Thursday, December 15, 2005

#192 Signs of the Season

Many years ago there was a land called Europe. Okay it wasn’t called Europe back then, but bear with me. Anyhow, back in ancient Europe the pagans and druids would get together at certain times of the year to have festivals. Theirs was a life heavily influenced by the weather and such and so in spring they danced around the maypole and colored eggs and trapped bunnies for purposes of planting and fertility. Sound familiar? In the summer, around the summer solstice, they had a big blow-out trade festival. In the fall, they did the witch and goblin and harvest thing. Around the winter solstice, as the sun reached its lowest point in the northern European skies and the days got the shortest, and knowing that the shortest day meant that the sun was turning a corner cause the runners had come down from Stonehenge, they celebrated a festival of the new year. The sun is back! The sun is back! Everybody went out, cut down a tree, and decorated it with totems, heirlooms, and other signs of good luck, well-wishing, and mystical gobbledygook. They also celebrated the Old Year with the symbol of the Old Man Winter, with long hair and flowing white beard, who was dressed in fleece-lined clothing and big black boots and other winter paraphernalia, including, I’m pretty sure, a little bottle of brown liquid with ancient arcane runes that spelled out: “The pause that refreshes.”
All was the same in paganland for many centuries. Then the Christian movement arrived from the south and went about pacifying the northern heathens at the point of a Roman sword. They found these festivals already in place and in the spirit of “if you can’t beat em totally senseless then at least join em in a party,” gradually shifted the Christian celebratory calendar to make Christmas coincide with the winter solstice and Easter to coincide with the spring equinox. Halloween? How about if we put All Saints Day the morning after? Fair enough. The people were celebrating anyway, why not join the fun, marry into their families, and generally spread your word from every direction.
++++
_Task:_
Please answer from the post above: which event was Christmas moved to coincide with?

_Data block:_
++++
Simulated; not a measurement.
{"formula": "Sc5HfGa3", "space_group": "P6_3/mcm", "property": "plasma frequency and Fermi velocity", "method": {"name": "r²SCAN", "program": "The DFT code and BoltzTraP2 26.3.1", "known_error": "In our tests on 28 metals, its plasma frequencies missed the measured ones by 13% in the median and were mostly too high, most of all in the magnets Fe and FeSn, at 1.7 and 2.6 times the measured."}, "notes": ["BoltzTraP2 interpolated the bands from 832 irreducible k-points. The sums over the Fermi surface are at 300 K, without spin–orbit coupling. The plasma frequency is Drude's, unscreened. All electrons are taken to have one mean free path λ, which isn't calculated. Correlations that make electrons heavier are left out.", "These are the figures of the magnetic order that is given, and can change much with that order."], "caution": "The crystal's structure or ground state is in some doubt; see the notes after the results.", "structure": {"cell": {"a": 8.302, "c": 6.065}, "sites": [["Sc", "4d", "1/3", "2/3", 0], ["Sc", "6g", 0.3321, 0, 0.25], ["Hf", "2b", 0, 0, 0], ["Ga", "6g", 0.6676, 0, 0.25]], "relaxed_in": "r²SCAN", "starting_structure": "a calculated one from the Alexandria database"}, "values": {"plasma_frequency_eV": 2.43, "rms_fermi_velocity_1e5_m_per_s": 2.44, "resistivity_times_mean_free_path_1e-16_ohm_m2": 22.1, "lowest_plasma_frequency_eV": 1.88, "highest_plasma_frequency_eV": 3.26, "resistivity_times_mean_free_path_along_best_axis_1e-16_ohm_m2": 12.4, "resistivity_times_mean_free_path_along_worst_axis_1e-16_ohm_m2": 36.5, "spin_polarisation_of_current_percent": 9}, "ground_state": {"method": "r²SCAN", "program": "dft", "energy_above_hull_meV_per_atom": 37, "magnetic_order": "ferromagnetic", "kind_of_order_is_decided_in_this_method": false}, "notes_on_the_results": {"notes": ["The plasma frequency is 1.88 eV in the ab plane and 3.26 along c, with a root mean square of 2.43.", "The resistivity times λ is 36.5 × 10⁻¹⁶ Ω m² in the ab plane and 12.4 along c, with a harmonic mean of 22.1.", "The mean plasma frequency is 1.79 eV for the majority spin and 1.64 eV for the minority spin, which add in squares. In these sums the two spins have 0.57 and 0.20 states per eV and atom, with root-mean-square velocities of 2.08 and 3.25 × 10⁵ m/s. With one relaxation time, the current's spin polarisation is 9%, in favour of the majority spin.", "The remaining notes are on the crystal's structure and ground state.", "The magnetic order is undecided, since the lowest states are too close to rank with confidence. DFT often gives a metal weak moments that the real one lacks, so this one's may not be real."]}, "run_times": {"this_property": ["r²SCAN single point with band energies, 10 runs (18 atoms, 288 k-points, spin-polarised): from 51 s (bands at 35 k-points) to 2.3 min (bands at 360 k-points) on 16 vCPUs, summing to 14 min.", "BoltzTraP2, band interpolation and Boltzmann transport, 5 runs (18 atoms): from 4 s (23 bands, 35 irreducible k-points) to 13 s (23 bands, 832 irreducible k-points) on 4 vCPUs (Intel Xeon), summing to 31 s.", "Together these used 3.9 vCPU-hours."]}}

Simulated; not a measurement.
{"step": "SiHCl2* → SiHCl* + Cl*", "face": "CsCl-type RuSi(110)", "method": "r²SCAN+rVV10 single points in two plane-wave PAW programs, our DFT code and VASP 6.6.1 (at 600 eV, mostly on its GW or hard potentials, with real-space projectors and from a rough start in RPBE), on a saddle and the minima on its two sides, as rev-vdW-DF2 made them from a learned potential's path. They share the slab of 64 atoms, the k-mesh and the smearing. Both values are without spin, so that they can be compared. rev-vdW-DF2 found no moment at the saddle, though r²SCAN may have a lower, magnetic state. The minima needn't be the lowest states of the reactants and products, and a star marks what is adsorbed. This tests the programs, and says nothing of the functional's own error.", "bonded": {"before": "Si to 2 Ru; H to 1 Ru", "top": "Si to 2 Ru and 1 Si; H to 1 Ru; Cl to 1 Ru", "after": "Si to 2 Ru and 1 Si; H to 1 Ru; Cl to 1 Ru"}, "top_above_the_minimum_before_it_eV": {"our DFT code": 0.785, "VASP": 0.797, "difference": "0.012 eV, 1.5% of their mean size"}, "top_above_the_minimum_after_it_eV": {"our DFT code": 0.033, "VASP": 0.033, "difference": "0.000 eV, of values near zero"}, "run_times": ["r²SCAN+rVV10 single point on a slab in our DFT code, with a search for lower electronic states, 3 runs (68 atoms): 95 to 126 s each on 16 vCPUs (AMD EPYC)."]}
++++
_Exercise answer:_
The winter solstice.